Growing structures made of mushrooms on the Moon might seem like something straight out of a Ray Bradbury story. But it turns out to be more practical, and is happening more promptly, than you might think.
Just two years from now, a project is slated to head Moonward to test whether mycotecture — the use of mushrooms and other fungal substances for architectural purposes — could play a pivotal role in helping humanity construct the first off-planet habitats on the Moon and beyond.
The brainchild of architect Chris Maurer and his team at redhouse, working in collaboration with NASA and the MIT Center for Bits and Atoms, this potentially game-changing building technique is surprisingly straightforward.
Recently, I spoke with Maurer via Zoom, and he walked me through the process.

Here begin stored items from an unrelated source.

Estimates only: a machine-learned model predicted what each named method would give, and no value below is a calculation or measurement. Some random noise has been added.

Next is a layer of Rh (001) on a substrate of BaWO4 (001) with a sheet density of 1.4e15 carbon atoms per cm² sandwiched between them (remark: this method failed a lab check: a work of adhesion's change between two substrates), where estimated r²SCAN+rVV10 puts the work of adhesion (energy per area to part the interface into relaxed surfaces, leaving the impurity where the energy is lower) at 0.5 J/m^2.
The table lists the estimated r2SCAN meta-GGA relaxed work of separation (cost per unit area of detaching the film, with the impurity on the more favourable face) for a layer of Au (001) on a substrate of IrO2 (100) with oxygen at 0.80 monolayer coverage sandwiched between them (remark: not checked against measurements) as about 1.5 J/m^2.
The relaxed adhesion energy (work per area to split the interface, minimized over which surface keeps the impurity) that estimated r2SCAN meta-GGA assigns to Cu (111) in contact with Cu2O (111) across an interface containing an amount of titanium equivalent to 0.69 ML (remark: not checked against measurements) is 2.0 J/m^2.
At the estimated r2SCAN meta-GGA level, the interfacial work of separation for the Cr (110)/MgO (110) junction incorporating 8.0e14 atoms/cm² of hydrogen (remark: not checked against measurements) is 1.4 J/m^2.
If you need the interfacial work of separation (both surfaces relaxed, impurity retained by the one that binds it more strongly) for Mo (110) deposited over nitrogen impurities at 9.7e14 cm⁻² on La2SiO5 (-101) (remark: not checked against measurements), estimated r2SCAN meta-GGA gives 0.4 J/m^2.

Surrogate-model predictions

4H-SiC in P6₃mc, substitutional germanium on the carbon site neighboring substitutional titanium on the silicon site (Ge_C–Ti_Si) / ML-estimated DFT-HSE06 (remark: shallow levels aren't counted) / (1+/0) level relative to the valence band maximum: 0.56 eV
rutile GeO₂, substitutional magnesium on the germanium site neighboring interstitial iron (Mg_Ge–Feᵢ) / ML-estimated DFT-HSE06 / binding energy for Mg_Ge¹⁻ + Feᵢ³⁺ ⇌ (Mg_Ge–Feᵢ)²⁺ (energy cost of separating the pair): 2.66 eV
CuAu-type InGaAs₂, substitutional calcium on the gallium site neighboring a vacant indium site (Ca_Ga–Va_In), alloy in an ordered configuration / surrogate DFT-HSE06 / binding energy for neutral pair from neutral constituents (energy cost of separating the pair): 1.05 eV
HfZrO₄ in Pc, substitutional beryllium on the hafnium site neighboring substitutional fluorine on the oxygen site (Be_Hf–F_O), alloy in an ordered configuration / estimated DFT-HSE06 / binding energy for Be_Hf²⁻ + F_O¹⁺ ⇌ (Be_Hf–F_O)¹⁻ (energy cost of separating the pair): 1.02 eV
ceria (CeO₂) in Fm3̄m, substitutional zinc on the cerium site neighboring interstitial beryllium (Zn_Ce–Beᵢ) / estimated DFT-HSE06 / binding energy for neutral pair from neutral constituents (energy cost of separating the pair): 5.88 eV
tetragonal SrTiO₃, substitutional tantalum on the strontium site neighboring substitutional tungsten on the titanium site (Ta_Sr–W_Ti) / estimated DFT-HSE06 / binding energy for Ta_Sr¹⁺ + W_Ti⁰ ⇌ (Ta_Sr–W_Ti)¹⁺ (energy cost of separating the pair): 0.09 eV
GaN, interstitial iron neighboring interstitial lithium (Feᵢ–Liᵢ) / ML-predicted DFT-HSE06 / binding energy for Feᵢ¹⁺ + Liᵢ¹⁺ ⇌ (Feᵢ–Liᵢ)²⁺ (energy cost of separating the pair): -0.29 eV
orthorhombic YF₃, Caᵢ migration, q=+2 / ML-predicted DFT-r2SCAN / migration barrier: 1.6 eV
InGaZnO₄ in P2/m, substitutional beryllium on the gallium site neighboring substitutional silicon on the gallium site (Be_Ga–Si_Ga), alloy in an ordered configuration / ML-estimated DFT-HSE06 / binding energy for neutral pair from neutral constituents (energy cost of separating the pair): 2.68 eV
corundum (Al₂O₃), substitutional lanthanum on the aluminum site neighboring interstitial copper (La_Al–Cuᵢ) / ML-predicted DFT-HSE06 (remark: shallow levels aren't counted) / (2+/1+) level relative to the valence band maximum: 2.81 eV
A-type La₂O₃, substitutional phosphorus on the lanthanum site neighboring a vacant oxygen site (P_La–Va_O) / ML-estimated DFT-HSE06 / binding energy for P_La²⁻ + Va_O¹⁺ ⇌ (P_La–Va_O)¹⁻ (energy cost of separating the pair): 1.1 eV
fluorite-type CaF₂, Va_Ca-mediated Sn_Ca diffusion, q=0 / ML-DFT-r2SCAN / migration barrier: 2.51 eV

A recipe for mushroom building blocks
From the redhouse lab in Cleveland, Maurer began by showing me a metal tube from which he extracted a chain of vibrantly green algae bundles. These are chaetomorpha, and they are destined to become mushroom food.

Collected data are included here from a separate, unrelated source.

Surrogate-model predictions

Pm-3n Nb3Au(110) on Fd-3m Lu2Ti2O7(110)
functional: ML-predicted r²SCAN+rVV10
remark: this method failed a lab check: work of separation
work per unit area to separate the interface into two free surfaces: 2 J m-2

cubic TmIn3 (110) grown on hexagonal TaB2 (10-12)
functional: ML-predicted r²SCAN+rVV10
work per unit area to separate the interface into two free surfaces: 2.9 J m-2

tetragonal ZnCN2 (110) grown on rhombohedral RbErO2 (10-14)
functional: ML-predicted r²SCAN+rVV10
work per unit area to separate the interface into two free surfaces: 0.8 J m-2

cubic TaIr3 (100) grown on cubic CoSi2 (111)
functional: ML-predicted r²SCAN+rVV10
work per unit area to separate the interface into two free surfaces: 4.7 J m-2

rhombohedral RbSmS2 (0001) grown on cubic Na2S (111)
functional: ML-predicted r²SCAN+rVV10
work per unit area to separate the interface into two free surfaces: 0.5 J m-2

Cmcm ScGe2(001) on P42/mnm MnF2(101)
functional: ML-predicted r²SCAN+rVV10
remark: this method failed a lab check: work of separation
work per unit area to separate the interface into two free surfaces: 1.2 J m-2

Pm-3m TmAu(100) on P21/m TaS3(10-1)
functional: ML-predicted r²SCAN+rVV10
work per unit area to separate the interface into two free surfaces: 2.6 J m-2

tetragonal Pa (110) grown on GaSe (0001) (P-6m2)
functional: ML-predicted r²SCAN+rVV10
remark: this method failed a lab check: work of separation
work per unit area to separate the interface into two free surfaces: 1 J m-2

cubic TiTc (100) grown on trigonal Tm2O2S (01-11)
functional: ML-predicted r²SCAN+rVV10
remark: this method failed a lab check: work of separation
work per unit area to separate the interface into two free surfaces: 2.2 J m-2

Sr (001)/Ni2Si (210) (Co2Si structure) interface
functional: ML-predicted r²SCAN+rVV10
remark: this method has passed no lab check, and failed one on pairs that react
reversible work per unit area to separate the interface into two free surfaces: 1.9 J m-2

cubic LiBr (100) grown on hexagonal Li3N (11-20)
functional: ML-predicted r²SCAN+rVV10
work per unit area to separate the interface into two free surfaces: 0.8 J m-2

cubic LaNi2 (110) grown on cubic LiTl (110)
functional: ML-predicted r²SCAN+rVV10
work per unit area to separate the interface into two free surfaces: 1.7 J m-2

cubic TmIn3 (100) grown on trigonal Ho2O2Se (0001)
functional: ML-predicted r²SCAN+rVV10
remark: this method failed a lab check: work of separation
work per unit area to separate the interface into two free surfaces: 1.2 J m-2

orthorhombic Sr3SiO (100) grown on cubic KH (110)
functional: ML-predicted r²SCAN+rVV10
work per unit area to separate the interface into two free surfaces: 0.5 J m-2

orthorhombic Ni2Si (001) grown on cubic V3Sb (100)
functional: ML-predicted r²SCAN+rVV10
work per unit area to separate the interface into two free surfaces: 4.2 J m-2

hexagonal Be (0001) grown on cubic AlSb (100)
functional: ML-predicted r²SCAN+rVV10
remark: this method failed a lab check: work of separation
work per unit area to separate the interface into two free surfaces: 1.2 J m-2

Once added into an inflatable mold with water, the chaetomorpha grow into their intended form before scientists add mycelium — the thready, root-like structure from which mushrooms grow. The mycelium eats the chaetomorpha, filling up the mold as it develops and expands into its desired structural shape.
At this point, pressurized air is used to compact the shaped mycelium into a dense, semi-rigid material. It is then cooked to both solidify the fungal building block and kill off any living organisms that could otherwise contaminate extraterrestrial environments.

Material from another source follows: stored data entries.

Machine-learning estimates, not calculations

surrogate r²SCAN+rVV10 run on P-6m2 MoC(11-20) on R-3c NaNO3(0001) (remark: this method failed a lab check: work of separation) finished: work of interfacial separation = 1.94 J m-2
surrogate r²SCAN+rVV10 run on Pd (111)/orthorhombic perovskite-type LaInO3 (001) (remark: this method failed a lab check: a work of adhesion's change between two substrates) finished: work of separation (WoS) = 1.68 J m-2
surrogate r²SCAN+rVV10 run on orthorhombic Cu3Ge (001)/orthorhombic antiperovskite Sr3SiO (010) (remark: this method failed a lab check: work of separation) finished: work of interfacial separation = 1.29 J m-2
surrogate r²SCAN+rVV10 run on cubic SrHg (100)/hexagonal Nb3Te4 (10-10) finished: work of interfacial separation = 1.27 J m-2
surrogate r²SCAN+rVV10 run on hexagonal Cd (0001)/hexagonal Tc (0001) finished: work of interfacial separation = 2.4 J m-2
surrogate r²SCAN+rVV10 run on Pnnm CuSe2(001) on Fm-3m Ni(111) finished: work of interfacial separation = 2.66 J m-2
surrogate r²SCAN+rVV10 run on tetragonal Ta3B2 (110)/fluorite-type DyH2 (111) finished: work of interfacial separation = 2.83 J m-2
surrogate r²SCAN+rVV10 run on tetragonal FePt (001)/tetragonal Cu2CdSiTe4 (103) (remark: this method failed a lab check: work of separation) finished: work of interfacial separation = 2.59 J m-2
surrogate r²SCAN+rVV10 run on orthorhombic Nb3B4 (001)/tetragonal GeO2 (110) (remark: this method failed a lab check: work of separation) finished: work of interfacial separation = 2.44 J m-2
surrogate r²SCAN+rVV10 run on Fd-3m LaNi2(100) on P42/mnm RuO2(110) finished: work of interfacial separation = 3.81 J m-2
surrogate r²SCAN+rVV10 run on tetragonal CoSn2 (100)/hexagonal Ta2AlC (0001) finished: work of interfacial separation = 3.01 J m-2
surrogate r²SCAN+rVV10 run on tetragonal FeNi (101)/cubic SrTl (111) finished: work of interfacial separation = 2.06 J m-2
surrogate r²SCAN+rVV10 run on cubic ScPd3 (111)/L12 HfIr3 (111) finished: work of interfacial separation = 4.86 J m-2
surrogate r²SCAN+rVV10 run on V (110)/Ti-ended 211 MAX-type Ti2SC (0001) (remark: this method has passed no lab check, and failed one on pairs that react) finished: work of separation (WoS) = 4.57 J m-2
surrogate r²SCAN+rVV10 run on face-centered cubic Ni (110)/tetragonal KInTe2 (100) (remark: this method failed a lab check: work of separation) finished: work of interfacial separation = 1.74 J m-2
surrogate r²SCAN+rVV10 run on rhombohedral Ni3Se2 (10-11)/orthorhombic Ti9Se2 (010) finished: work of interfacial separation = 1.87 J m-2
surrogate r²SCAN+rVV10 run on hexagonal MnBi (10-10)/orthorhombic Mo2C (101) finished: work of interfacial separation = 2.63 J m-2
surrogate r²SCAN+rVV10 run on hexagonal V2AlC (0001)/tetragonal MgF2 (100) (remark: this method failed a lab check: work of separation) finished: work of interfacial separation = 0.81 J m-2
surrogate r²SCAN+rVV10 run on cubic TmMg (110)/orthorhombic Sr2SnS4 (100) (remark: this method failed a lab check: work of separation) finished: work of interfacial separation = 1.86 J m-2
surrogate r²SCAN+rVV10 run on I-42d MgGeP2(100) on Pm-3m Rb3AuO(100) finished: work of interfacial separation = 1.5 J m-2
surrogate r²SCAN+rVV10 run on bcc Ra (100)/tetragonal Hf3Ge (110) finished: work of interfacial separation = 1.44 J m-2
surrogate r²SCAN+rVV10 run on tetragonal NbP (101)/rhombohedral NaRhO2 (10-14) (remark: this method failed a lab check: work of separation) finished: work of interfacial separation = 2.04 J m-2
surrogate r²SCAN+rVV10 run on P63/mmc Ti3SiC2(0001) on Cmcm ZrSi(010) finished: work of interfacial separation = 4.17 J m-2
surrogate r²SCAN+rVV10 run on fcc Pt (111)/hexagonal Li3P (0001) (remark: this method failed a lab check: work of separation) finished: work of interfacial separation = 1.9 J m-2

Estimates for ideal, clean interfaces

{"formula": "orthorhombic BaMgF₄ (010) covered by cubic ScPt₃ (100)", "xc": "estimated r²SCAN+rVV10", "remark": "this method failed a lab check: work of separation", "work of separation [J/m2]": 0.98}
{"formula": "orthorhombic PtSi (101) covered by tetragonal VNi₃ (112)", "xc": "estimated r²SCAN+rVV10", "work of separation [J/m2]": 3.87}
{"formula": "tetragonal BaTiO₃ (100) covered by tetragonal MnPt (101)", "xc": "estimated r²SCAN+rVV10", "remark": "this method failed a lab check: work of separation", "work of separation [J/m2]": 1.59}
{"formula": "rhombohedral Al₂O₃ (011̄2) covered by orthorhombic FeP₂ (010)", "xc": "estimated r²SCAN+rVV10", "work of separation [J/m2]": 0.88}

Surrogate-model predictions

Formula	Theory	Work of separation [J/m²]
ScPt(110) covered by Pd4S(100)	estimated r²SCAN+rVV10	3.47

The resulting myco-material has a foamy texture something like stucco.
Building Moon bases with mushrooms
The concept of building structures with compressed fungus has progressed well beyond the theoretical stage, as Maurer’s team is already using a similar process to “grow” and build with myco-materials here on Earth. They’ve also already created test models for off-planet versions in the lab.
Via Zoom, Maurer showcased a roughly 12-foot-wide, pale-sulfur-colored dome grown with the myco-composite. He then brought the camera to a desk littered with smaller models of inflatable molds similar to those that are planned to be sent to the Moon for testing.
Maurer next lifted what appeared to be a tiny inflatable mattress — something like what you might take on a camping trip. He then used a small rubber bulb to pump it into an approximately one-foot-square dome tent with a surface resembling a patchwork quilt made of plastic.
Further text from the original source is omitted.